- _Problem to work on_: The response must consist of the lines below from the one with "C12 55.32 GPa" through the one with "Answer: electron band mass 0.26 m₀", exactly as they appear and with both ends kept.

- _Available records_:
* SnTe (tin telluride) (space group Pnma, orthorhombic), under +3.6% shear between [010] and [001]: r2SCAN+rVV10 average nearest-neighbor distance ⟨d$_{NN}$⟩ 2.952 Å, distance from tin to the closest atom in its first coordination shell 2.952 Å, distance from Sn to its farthest first-shell neighbor 2.988 Å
Q: What does r2SCAN give for the Σ9 [1-10] (771)/(-5-57) ATGB in fcc Rh (remark: not checked against measurements)?
A: The W_sep (work of separation) is 3.83 J/m².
Within r2SCAN meta-GGA, Sr$_{2}$IrPt$_{3}$Al$_{4}$ [#115] is found to have a density of states within about 0.4 eV of the Fermi level of 0.427 states/eV per atom.

Within r2SCAN+D3(BJ)-ATM, a neutral V interstitial in V2Te3 [R-3c] (30-atom cell) is found to have a density of states within about 0.4 eV of the Fermi level of 0.671 states/eV per atom, a spin polarisation near the Fermi level of 4.72 %, a net spin moment of the cell of 2.159 μB and a largest spin moment on one atom of 2.401 μB.

An arsenic-on-germanium substitution (AsGe) (site 2 of 2) in Mo$_{12}$PtGe$_{3}$ [#47] (site fraction 1/6) was studied in r2SCAN meta-GGA, where its density of states within about 0.4 eV of the Fermi level equals 0.505 states/eV per atom.

Within r2SCAN+SOC, a neutral In vacancy (next to 6 In, 4 Ti and 2 Zr) in ZrTi2In5 [I4/mmm] (32-atom cell) is found to have a density of states within about 0.4 eV of the Fermi level of 0.606 states/eV per atom.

* GaAlP2 (R3m), R3m order with 12% unlike pairs: DFT-PBEsol (remark: doubtful: it includes the strain energy of another functional's geometry) energy relative to the R3m order with 25% unlike pairs -0.776 meV/atom
* GaAl2B2N5 (R3m), R3m order with 12% unlike pairs: SevenNet-l3i5 (machine-learned potential) energy relative to the R3m order with 25% unlike pairs -0.850 meV/atom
Computed values

## Ni$_3$MoGe$_2$Si$_2$ (Amm2)
SevenNet-0 (machine-learned potential) results
formation energy: -0.33 eV/atom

alpha-SnSe (space group Pnma)
functional: r2SCANh
elastic stiffness constant C33: 29.2 GPa
elastic stiffness constant C44: 29.4 GPa
elastic stiffness constant C66: 16.1 GPa

EuOs4Sb12 (space group Im-3)
functional: DFT-PBEsol
net spin moment: 0.4 μ_B/atom
experiment: saturation moment per atom = 0.353 μB (filled skutterudite, single crystal, printed per Eu)

B1 NaH
functional: HSE06+D3
lattice parameter along the a axis: 4.655 angstrom
experiment: a = 4.89 Å (rock salt)

spinel HgCr2Se4
functional: r2SCAN+D4
net spin moment: 0.9 μ_B/atom
experiment: saturation moment per atom = 0.771 μB (spinel, 4 K)

SeO2 (space group P42/mbc)
functional: BLYP
heat of formation: -0.6 eV per atom
experiment: formation enthalpy = -225.4 kJ/mol (298 K)

C-type La2O3
functional: LAK
atomic volume: 19 A^3/atom
experiment: volume = 18.62 Å³/atom (diffraction)

trigonal LiNbO3
functional: rVV10
calculated smallest direct gap: 3.46 eV
experiment: smallest direct gap = 3.8 eV (single crystal, optical absorption)

Nd10OSe14 (space group I41/acd)
functional: DFT (LDA)
atomic volume: 24 A^3/atom
experiment: volume = 25.10 Å³/atom (293 K, diffraction)

spinel MnCr2S4 (space group Fd-3m)
functional: PBE+U
heat of formation: -0.9 eV per atom

chalcopyrite CdGeAs2
functional: hybrid DFT (HSE06)
atomic volume: 25 A^3/atom

chalcopyrite ZnGeP2 (space group I-42d)
functional: DFT (r2SCAN)
ion-clamped dielectric constant: 10.6
experiment: electronic permittivity = 10.07 (chalcopyrite)

alpha-GeS
functional: PET-OMat (a learned potential that was trained on PBE), at its own relaxed structure and not DFT's
heat of formation: -0.2 eV per atom
experiment: formation enthalpy = -69 kJ/mol (orthorhombic)

tetragonal gamma-LiAlO2
functional: hybrid DFT (HSE06)
heat of formation: -2.8 eV per atom
experiment: formation enthalpy = -1188.7 kJ/mol, or -3.0799 eV/atom (γ, 298.15 K, solution calorimetry)

AgAsSe2 (space group R-3m)
functional: BEEF-vdW
heat of formation: -0.1 eV per atom
experiment: AgAsSe2 (phase not stated): formation enthalpy = -54.4 kJ/mol, or -0.141 eV/atom (298 K, EMF)

c-BN
functional: HSE06+D3
atomic volume: 6 A^3/atom
experiment: volume = 5.91 Å³/atom (diffraction)

CsCl-type TmCd
functional: r2SCAN+D3
atomic volume: 24 A^3/atom
experiment: volume = 24.21 Å³/atom (diffraction)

First-principles data

K2MgSnO4 (space group Pc, No. 7)
functional: HSE06
ΔH_f: -1.88 eV atom⁻¹

alpha-aluminum orthoarsenate
functional: a fit to the RPA's screening (on r²SCAN's bands)
inverse range of the dielectric screening: 1.35 Å⁻¹

Y2AlCrO6 (space group P21/c, No. 14)
functional: r²SCAN+U
remark: the magnetic order is undecided
maximum magnetic moment on an individual atom: 2.40 μ_B
μ_0M: 0.00 T
E(lowest non-FM order) − E(FM): 0.0 meV per magnetic atom

NbVB3 (space group Cmcm, No. 63)
functional: r²SCAN
magnetic moment: 0.00 μB per atom

Li2VF6 (space group P42/mnm, No. 136)
functional: r²SCAN+rVV10
remark: the magnetic order is undecided
maximum magnetic moment on an individual atom: 0.77 μ_B
μ_0M: 0.13 T
E(lowest non-FM order) − E(FM): 0.0 meV per magnetic atom

copper(I) hexafluoroarsenate (CuAsF6) (space group C2/m, No. 12), (1 0 -2) slab
functional: r²SCAN
E_surf: 0.06 J m-2

Y2ScO3(OH)Se (space group R-3m)
functional: r²SCAN+rVV10
magnetic moment: 0.00 μB per atom

Ge3Nb3O14 (space group P-1, No. 2)
functional: r²SCAN
maximum magnetic moment on an individual atom: 0.71 μ_B
μ_0M: 0.00 T
E(lowest non-FM order) − E(FM): -2 meV per magnetic atom

tetragonal Ba2YCu3O6
functional: r²SCAN
maximum magnetic moment on an individual atom: 0.50 μ_B
μ_0M: 0.00 T
E(lowest non-FM order) − E(FM): -62 meV per magnetic atom
measured: ordered moment = 0.65 μB (for Cu, planar Cu(2) site, low temperature, neutron diffraction)

BeZnGe2As4 (space group P-42c), (110) surface
functional: r²SCAN
E_surf: 0.78 J m-2

Tb6Zr6N11 (space group P-31m, No. 162)
functional: r²SCAN
bulk modulus B_0: 193 GPa

Mg3Co3(AsO4)4 (space group P21/c, No. 14), (1 0 0) slab
functional: r²SCAN+U
ΔE_H* (anion site): 0.22 eV

Ba2Nb2O5N (space group Pmma)
functional: r²SCAN
surface energy of the most stable facet and termination: 0.67 J m-2
work function of the most stable termination of the lowest-energy surface: 1.09 eV

RaWS4 (space group P4/nbm, No. 125)
functional: DD-RSH-CAM with spin-orbit coupling
calculated bandgap energy: 2.93 eV

hafnium digermanide (HfGe2) (space group Pmmn, No. 59), (0 0 1) slab
functional: r²SCAN
WF: 5.16 eV

TaS2Cl2 (space group P-1, No. 2), H interstitial defect (H_{i})
functional: the study of a defect (r²SCAN+rVV10, against HSE06's band edges)
defect formation energy E_f (E_F at midgap, most favorable chemical potentials): 1.19 eV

DFT results

dissociation of adsorbed CHOH into adsorbed HCO and H on Mo(111) | r2SCAN+rVV10//rev-vdW-DF2 (remark: the same calculation in rev-vdW-DF2 missed its lab check) | reaction barrier measured from the adsorbed reactant 0.43 eV
transfer of the cyclic C(CHCH3)CHCHCHCHCH ligand from adsorbed Ru(cyclo[C(CHCH3)CHCHCHCHCH])(CH2CHCHCH2) to the Ru(0001) surface, giving Ru(CH2CHCHCH2)* and cyclo[C(CHCH3)CHCHCHCHCH]* | rev-vdW-DF2 (remark: this method missed its lab check; the saddle has no imaginary mode on a rigid slab; the barrier may be too low, as DFT didn't follow the whole path) | reaction barrier measured from the adsorbed reactant 0.44 eV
an isolated pair of neutral Si and Fe atoms, lowest electronic state found | scalar-relativistic r2SCAN | E_HOMO at R = 0.2 Å -4.71 eV | E_HOMO at R = 0.25 Å -3.17 eV | E_HOMO at R = 0.3 Å -5.55 eV | E_HOMO at R = 0.35 Å -5.47 eV | E_HOMO at R = 0.4 Å -5.23 eV | E_HOMO at R = 0.45 Å -4.69 eV
an isolated pair of neutral Ti and Mo atoms, lowest electronic state found | scalar-relativistic r2SCAN | E_HOMO at R = 1.2 Å -3.64 eV | E_HOMO at R = 1.3 Å -3.01 eV | E_HOMO at R = 1.4 Å -2.62 eV | E_HOMO at R = 1.5 Å -2.39 eV | E_HOMO at R = 1.6 Å -3.52 eV | E_HOMO at R = 1.8 Å -3.91 eV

Q: What does PBEsol give for ZnS (zinc sulfide) in P63mc?
A: The computed direct gap E_g,dir is 2.094 eV.
Experiment gives ZnS (sphalerite, F-43m) a band gap of 3.6 eV (at Γ).

Task: estimate the OFR2 result for Tl3AsSe3 (thallium arsenic selenide) in R3m (at 1.5 GPa).
Answer: computed band gap 0.37 eV
Measurements on Tl3AsSe3 (R3m) at ambient pressure find a band gap of 1.3 eV.

Task: estimate the SOGGA11 result for In1 Mg2 Nb1 in P4/mmm.
Answer: mean density of states in a window of roughly ±0.2 eV centred on E_F 0.406 states/eV per atom, mean carrier speed at the Fermi energy 4.108 10⁵ m/s, G_H 46.78 GPa, VRH Young's modulus 114.1 GPa, elastic tensor component C11 122.2 GPa and elastic tensor component C12 55.32 GPa

Task: estimate the PBEsol+SOC result for LaCo2GeP in I4mm.
Answer: magnetic moment 0.28 μB per atom

Task: estimate the r2SCAN result for In2 N1 in P63mc.
Answer: volume per atom 17.3 Å³/atom

Q: What does LDA give for MnCr2CuN in P4/mmm (remark: doubtful)?
A: The mean density of states in a window of roughly ±0.2 eV centred on E_F is 1.318 states/eV per atom, the electron spin polarization in an energy window around E_F is -13.55 % and the maximum atom-resolved spin moment is 2.568 μB.

Q: What does WC give for Sr3As2 (strontium arsenide) in P-3m1?
A: The reciprocal of the direction-averaged inverse hole effective mass is 0.253 m₀.

Task: estimate the r2SCAN result for ordered LaMg0.5Cd0.5 in P4/mmm.
Answer: lowest zone-centre optic mode frequency (negative when imaginary) 80.84 cm^-1

Task: estimate the BEEF-vdW result for Bi1 Ge1 In1 in Cm.
Answer: mean density of states in a window of roughly ±0.2 eV centred on E_F 0.654 states/eV per atom and mean carrier speed at the Fermi energy 8.530 10⁵ m/s

Task: estimate the MACE-MPA-0 (machine-learned potential) result for Ag1 Cs4 O2 Rb1 Te1 in P4/mmm.
Answer: G_H 7.98 GPa, VRH Young's modulus 21.04 GPa, elastic tensor component C11 31.18 GPa, elastic tensor component C12 11.57 GPa, elastic tensor component C13 12.34 GPa and elastic tensor component C33 39.24 GPa

Task: estimate the r2SCAN result for kotulskite (palladium monotelluride).
Answer: bulk resistivity at room temperature 29.5 μΩ cm
Experimentally, it has a resistivity of 61.7 μΩ cm (NiAs-type hexagonal, single crystal, 300 K, four-probe resistivity).

Q: What does r2SCAN give for N1 V2 Zr1 in P4/nmm?
A: The volume per atom is 13.0 Å³/atom.

Task: estimate the PBEsol result for Hg4SeTe3 in I-42m.
Answer: G_H 14.11 GPa, VRH Young's modulus 38.26 GPa, elastic tensor component C11 54.73 GPa, elastic tensor component C12 38.93 GPa, elastic tensor component C13 38.92 GPa and elastic tensor component C33 54.51 GPa

Task: estimate the OFR2 result for Cd2 Ge1 P4 Si1 in I-4.
Answer: electron band mass 0.26 m₀

Q: What does MACE-MPA-0 (machine-learned potential) give for InGa5B2Sb8 in R3m?
A: The lowest zone-centre optic mode frequency (negative when imaginary) is 21.28 cm^-1.

Task: estimate the PBEsol result for W2B in I4/mcm.
Answer: volume per atom 12.1 Å³/atom
As measured, W2B (I4/mcm) has a volume of 12.26 Å³/atom (diffraction).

- _Answer box_:
Answer: mean density of states in a window of roughly ±0.2 eV centred on E_F 0.406 states/eV per atom, mean carrier speed at the Fermi energy 4.108 10⁵ m/s, G_H 46.78 GPa, VRH Young's modulus 114.1 GPa, elastic tensor component C11 122.2 GPa and elastic tensor component C12 55.32 GPa

Task: estimate the PBEsol+SOC result for LaCo2GeP in I4mm.
Answer: magnetic moment 0.28 μB per atom

Task: estimate the r2SCAN result for In2 N1 in P63mc.
Answer: volume per atom 17.3 Å³/atom

Q: What does LDA give for MnCr2CuN in P4/mmm (remark: doubtful)?
A: The mean density of states in a window of roughly ±0.2 eV centred on E_F is 1.318 states/eV per atom, the electron spin polarization in an energy window around E_F is -13.55 % and the maximum atom-resolved spin moment is 2.568 μB.

Q: What does WC give for Sr3As2 (strontium arsenide) in P-3m1?
A: The reciprocal of the direction-averaged inverse hole effective mass is 0.253 m₀.

Task: estimate the r2SCAN result for ordered LaMg0.5Cd0.5 in P4/mmm.
Answer: lowest zone-centre optic mode frequency (negative when imaginary) 80.84 cm^-1

Task: estimate the BEEF-vdW result for Bi1 Ge1 In1 in Cm.
Answer: mean density of states in a window of roughly ±0.2 eV centred on E_F 0.654 states/eV per atom and mean carrier speed at the Fermi energy 8.530 10⁵ m/s

Task: estimate the MACE-MPA-0 (machine-learned potential) result for Ag1 Cs4 O2 Rb1 Te1 in P4/mmm.
Answer: G_H 7.98 GPa, VRH Young's modulus 21.04 GPa, elastic tensor component C11 31.18 GPa, elastic tensor component C12 11.57 GPa, elastic tensor component C13 12.34 GPa and elastic tensor component C33 39.24 GPa

Task: estimate the r2SCAN result for kotulskite (palladium monotelluride).
Answer: bulk resistivity at room temperature 29.5 μΩ cm
Experimentally, it has a resistivity of 61.7 μΩ cm (NiAs-type hexagonal, single crystal, 300 K, four-probe resistivity).

Q: What does r2SCAN give for N1 V2 Zr1 in P4/nmm?
A: The volume per atom is 13.0 Å³/atom.

Task: estimate the PBEsol result for Hg4SeTe3 in I-42m.
Answer: G_H 14.11 GPa, VRH Young's modulus 38.26 GPa, elastic tensor component C11 54.73 GPa, elastic tensor component C12 38.93 GPa, elastic tensor component C13 38.92 GPa and elastic tensor component C33 54.51 GPa

Task: estimate the OFR2 result for Cd2 Ge1 P4 Si1 in I-4.
Answer: electron band mass 0.26 m₀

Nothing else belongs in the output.